So for 4545, you do 45, which is 20 and add 25 to the end, giving 2025.

That's a fun one because it's quicker to do it in your head than it is to type it into a calculator.

2 comments

You need to deal with the formatting issues in your reply ... the "" creates italics unless treated carefully.

So you mean:

"So for 45x45, you do 4x5, which is 20 and add 25 to the end, giving 2025."*

And while that's interesting, it does feel like you're simply responding to the question/title, rather than reading and responding to the actual article.

Thanks! Yes, formatting messaged up.

I did read your article but I felt that it buckets all hacks together as an unnecessary evil in education.

I think it's quite a nice confidence booster to know a method that would speed them up (usually in basic arithmetic). It also provides a future learning opportunity when trying to derive why a hack works.

I agree with the article, but I would really be interested in some in-depth examples of what the alternative to tricks/hacks are? I don't ever remember a case where I was only taught the hack, for example. We learn it the long way and then the teacher/lecturer might show us a quick version in passing.
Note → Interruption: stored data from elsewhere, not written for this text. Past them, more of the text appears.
| crystal | case | method | remark | result |
|---|---|---|---|---|
| antipolar Pbca-HfO2 with 18.8% of the host cations replaced by antimony and 4.69% of the oxygen sites left vacant to compensate | stress-free, one quasi-random Hf26Sb6O61 cell | r2SCAN+rVV10 | a more distorted form of the stress-free antipolar phase is lower | volume per cation site 33.93 Å³ |
| tetragonal (P42/nmc) Hf0.5Zr0.5O2:Al with Al at a cation-site fraction of 6.25% and compensating V_O at an O-site fraction of 1.56% | clamped to the polar phase's (111) plane at +2% biaxial strain, in its own lowest orientation, one quasi-random Hf15Zr15Al2O63 cell | r2SCAN+rVV10 | the tetragonal cell is distorted, and is tetragonal only on average | volume per cation site 33.55 Å³; mean in-plane stress (positive if tensile) 1.7 GPa |
| AlN, layered hexagonal, buckling suppressed by constraint, Cr dopant on 25% of cation sites | stress-free, one quasi-random Al36Cr12N48 cell | r2SCAN+rVV10 | an electronic state is unsure | volume per cation site 19.89 Å³; c/a ratio 1.234; net spin moment of the cell (from a start with parallel spins) 36 μB |
| AlN, layered hexagonal, buckling suppressed by constraint, Sc dopant on 8.33% of cation sites | clamped to the wurtzite phase's (0001) plane at -1% biaxial strain, one quasi-random Al44Sc4N48 cell | r2SCAN+rVV10 | - | volume per cation site 18.73 Å³; c/a ratio 1.437; mean in-plane stress (positive if tensile) -41.0 GPa |
| HfO2 (polar orthorhombic, No. 29) doped with La and Ta on 6.25% and 6.25% of the cation sites respectively | stress-free, one quasi-random Hf28La2Ta2O64 cell | r2SCAN+rVV10 | - | volume per cation site 33.75 Å³; mean polar displacement of the anions from their fluorite sites 0.282 Å |
| polar Pca2₁ ZrO2 containing Ni on 6.25% of cation sites together with compensating O-site vacancies on 3.12% of O sites | stress-free, one quasi-random Zr30Ni2O62 cell, uniform polarization reversal with the polar and spacer layers swapping roles | r2SCAN+rVV10 | - | volume per cation site (at the transition state) 33.80 Å³; theoretical band gap (at the transition state) 2.26 eV |
| Hf0.5Zr0.5O2:(Ga,F) in the polar Pca2₁ phase, 3.12% cation-site Ga and 1.56% anion-site F | stress-free, one quasi-random Zr16Hf15GaO63F cell, uniform polarization reversal with oxygen crossing the cation planes, through Pbcm | r2SCAN+rVV10 | - | volume per cation site (at the transition state) 32.61 Å³; theoretical band gap (at the transition state) 4.59 eV |
| wz-GaN with a cation-site In concentration of 33.3% | (0001) film at -1% biaxial strain, one quasi-random Ga32In16N48 cell | r2SCAN+rVV10 | - | volume per cation site 24.80 Å³; c/a ratio 1.650; mean internal parameter u 0.3745; mean in-plane stress (positive if tensile) -3.8 GPa |
| wurtzite GaN with B on 16.7% of the cation sites | (0001) film at -3% biaxial strain, one quasi-random Ga40B8N48 cell, uniform polarization reversal through the layered hexagonal structure | r2SCAN+rVV10 | - | volume per cation site (at the transition state) 22.71 Å³; c/a ratio (at the transition state) 1.986; theoretical band gap (at the transition state) 2.34 eV |
| antipolar Pbca-ZrO2 with 3.12% of the host cations replaced by magnesium and 1.56% of the oxygen sites left vacant to compensate | clamped to the polar phase's (111) plane at +2% biaxial strain, in its own lowest orientation, one quasi-random Zr31MgO63 cell | r2SCAN+rVV10 | - | volume per cation site 34.58 Å³; mean in-plane stress (positive if tensile) 8.0 GPa |
| polar orthorhombic (Pca2_1) ZrO2, La on 12.5% of cation sites, Ti on 6.25% of cation sites, compensating O vacancies on 3.12% of O sites | stress-free, one quasi-random Zr26La4Ti2O62 cell | r2SCAN+rVV10 | the polar phase is strongly distorted | volume per cation site 34.91 Å³; mean polar displacement of the anions from their fluorite sites 0.172 Å |
| antipolar orthorhombic (Pbca) Hf0.5Zr0.5O2 with Gd on 6.25% of the cation sites, Si on 3.12% of the cation sites and compensating vacancies on 1.56% of the O sites | stress-free, one quasi-random Zr15Hf14Gd2SiO63 cell | r2SCAN+rVV10 | - | volume per cation site 33.65 Å³ |
| ZrO2 (polar orthorhombic, No. 29) doped with Y and V on 9.38% and 9.38% of the cation sites respectively | stress-free, one quasi-random Zr26Y3V3O64 cell | r2SCAN+rVV10 | the polar phase is strongly distorted | volume per cation site 34.39 Å³; mean polar displacement of the anions from their fluorite sites 0.193 Å |
| tetragonal (P42/nmc) Hf0.5Zr0.5O2 with La on 6.25% of the cation sites and compensating vacancies on 1.56% of the O sites | clamped to the polar phase's (111) plane at +2% biaxial strain, in its own lowest orientation, one quasi-random Hf15Zr15La2O63 cell | r2SCAN+rVV10 | the tetragonal cell is distorted, and is tetragonal only on average | volume per cation site 34.63 Å³; mean in-plane stress (positive if tensile) 2.4 GPa |
| polar orthorhombic (Pca21) HfO2 with Ce on 6.25% of the cation sites | (001) film at -2% biaxial strain, one quasi-random Hf30Ce2O64 cell, uniform polarization reversal with the polar and spacer layers swapping roles | r2SCAN+rVV10 | - | volume per cation site (at the transition state) 32.70 Å³; theoretical band gap (at the transition state) 2.71 eV |
| polar Pca2₁ ZrO2 containing Fe on 18.8% of cation sites together with compensating O-site vacancies on 4.69% of O sites | stress-free, one quasi-random Zr26Fe6O61 cell, lowest unconstrained path found for polarization reversal in 32 formula units | r2SCAN+rVV10 | the saddle is unconfirmed | volume per cation site (at the transition state) 33.53 Å³; theoretical band gap (at the transition state) 1.48 eV |
| tetragonal (P42/nmc) ZrO2:Dy with Dy at a cation-site fraction of 6.25% and compensating V_O at an O-site fraction of 1.56% | stress-free, one quasi-random Zr30Dy2O63 cell | r2SCAN+rVV10 | - | volume per cation site 33.73 Å³ |
| wurtzite GaN with Li on 2.08% of the cation sites and Zr on 4.17% of the cation sites | stress-free, one quasi-random Ga45Zr2LiN48 cell, uniform polarization reversal through the layered hexagonal structure | r2SCAN+rVV10 | - | volume per cation site (at the transition state) 22.46 Å³; c/a ratio (at the transition state) 1.417; theoretical band gap (at the transition state) 1.80 eV |
| polar Pca2₁ ZrO2 containing Sr on 3.12% of cation sites together with compensating O-site vacancies on 1.56% of O sites | (111) film at -2% biaxial strain, one quasi-random Zr31SrO63 cell, uniform polarization reversal with the polar and spacer layers swapping roles | r2SCAN+rVV10 | - | volume per cation site (at the transition state) 33.82 Å³; theoretical band gap (at the transition state) 4.06 eV |
| wz-AlN with a cation-site Sc concentration of 33.3% | (0001) film at 0% biaxial strain, one quasi-random Al32Sc16N48 cell, lowest unconstrained path found for polarization reversal in 48 formula units | r2SCAN+rVV10 | - | volume per cation site (at the transition state) 23.17 Å³; c/a ratio (at the transition state) 1.543; theoretical band gap (at the transition state) 3.39 eV |
| polar orthorhombic (Pca2_1) ZrO2, Gd on 6.25% of cation sites, Sc on 6.25% of cation sites, compensating O vacancies on 3.12% of O sites | stress-free, one quasi-random Zr28Gd2Sc2O62 cell, uniform polarization reversal with oxygen crossing the cation planes, through Pbcm | r2SCAN+rVV10 | a more distorted form of the stress-free polar phase is lower; 4f levels left out | volume per cation site (at the transition state) 33.60 Å³; theoretical band gap (at the transition state) 3.69 eV |
| wurtzite Al0.75Sc0.25N:Zr with 12.5% cation-site substitution and 4.17% of cation sites vacant for charge compensation | stress-free, one quasi-random Al28Sc12Zr6N48 cell | r2SCAN+rVV10 | - | volume per cation site 23.36 Å³; c/a ratio 1.457; mean internal parameter u 0.4172 |
| Ti-doped monoclinic HfO2 (P21/c) with 12.5% of cation sites substituted | clamped to the polar phase's (001) plane at -2% biaxial strain, in its own lowest orientation, one quasi-random Hf28Ti4O64 cell | r2SCAN+rVV10 | - | volume per cation site 32.67 Å³; mean in-plane stress (positive if tensile) -9.4 GPa |
| polar Pca2₁ orthorhombic HfO2 | (001) film at -2% biaxial strain, uniform polarization reversal through the tetragonal structure | r2SCAN+rVV10 | - | volume per cation site (at the transition state) 32.23 Å³; theoretical band gap (at the transition state) 5.17 eV |
| polar Pca2₁ ZrO2 containing Y on 6.25% of cation sites together with compensating O-site vacancies on 1.56% of O sites | (111) film at +2% biaxial strain, one quasi-random Zr30Y2O63 cell, uniform polarization reversal through the tetragonal structure | r2SCAN+rVV10 | the tetragonal structure is distorted | volume per cation site (at the transition state) 34.82 Å³; theoretical band gap (at the transition state) 4.03 eV |
| polar orthorhombic (Pca2_1) Hf0.5Zr0.5O2, Al on 6.25% of cation sites, Si on 3.12% of cation sites, compensating O vacancies on 1.56% of O sites | stress-free, one quasi-random Zr15Hf14Al2SiO63 cell, lowest unconstrained path found for polarization reversal in 32 formula units | r2SCAN+rVV10 | the polar phase is strongly distorted | volume per cation site (at the transition state) 33.22 Å³; theoretical band gap (at the transition state) 4.05 eV |
| wurtzite Al0.67Sc0.33N with La on 16.7% of the cation sites | (0001) film at +1% biaxial strain, one quasi-random Al24Sc16La8N48 cell | r2SCAN+rVV10 | - | volume per cation site 26.29 Å³; c/a ratio 1.477; mean internal parameter u 0.4051; mean in-plane stress (positive if tensile) 1.9 GPa |
| GaN, layered hexagonal, buckling suppressed by constraint, Sc dopant on 33.3% of cation sites | clamped to the wurtzite phase's (0001) plane at 0% biaxial strain, one quasi-random Ga32Sc16N48 cell | r2SCAN+rVV10 | - | volume per cation site 22.76 Å³; c/a ratio 1.464; mean in-plane stress (positive if tensile) -20.3 GPa |
| polar Pca2₁ ZrO2 containing Ga on 6.25% of cation sites together with compensating O-site vacancies on 1.56% of O sites | (001) film at +3% biaxial strain, one quasi-random Zr30Ga2O63 cell | r2SCAN+rVV10 | the polar phase is strongly distorted | volume per cation site 35.21 Å³; mean polar displacement of the anions from their fluorite sites 0.198 Å; mean in-plane stress (positive if tensile) 9.9 GPa |
| tetragonal (P42/nmc) ZrO2:Bi with Bi at a cation-site fraction of 6.25% and compensating V_O at an O-site fraction of 1.56% | stress-free, one quasi-random Zr30Bi2O63 cell | r2SCAN+rVV10 | - | volume per cation site 34.05 Å³ |
| antipolar Pbca-HfO2 with 9.38% of the host cations replaced by calcium and 4.69% of the oxygen sites left vacant to compensate | stress-free, one quasi-random Hf29Ca3O61 cell | r2SCAN+rVV10 | - | volume per cation site 33.43 Å³ |
| wz-GaN with a cation-site Sc concentration of 8.33% | (0001) film at +1% biaxial strain, one quasi-random Ga44Sc4N48 cell, lowest unconstrained path found for polarization reversal in 48 formula units | r2SCAN+rVV10 | - | volume per cation site (at the transition state) 23.79 Å³; c/a ratio (at the transition state) 1.619; theoretical band gap (at the transition state) 2.24 eV |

Is this not the case all of the time?

> Thanks!

You're welcome.

> Yes, formatting messaged up.

Do you mean "messed up"? I can't make sense of "messaged up" but I'm guessing it doesn't matter.

> I did read your article ...

I didn't write it, so it's not really "my" article.

> ... I felt that it buckets all hacks together as an unnecessary evil in education.

I think in this case and this context, "hack" refers to "doing something a quick and dirty way without necessarily knowing how or why it works."

> I don't ever remember a case where I was only taught the hack, for example. We learn it the long way and then the teacher/lecturer might show us a quick version in passing. Is this not the case all of the time?

Then you are lucky, and no, it's not the case all the time. There are many cases of students being taught "Tricks" to get a result without them having any real understanding of what's going on. You don't need to spend very long talking to students about how they're solving exam problems to realise that in many (but not all!) cases they're just applying hacks, tricks, and processes without knowing why they work.

The trick can make any square easier. Take 27 * 27, make it 3 up and 3 down, i.e. 30 * 24 = 720. Then adding the 3 squared you get the answer 729.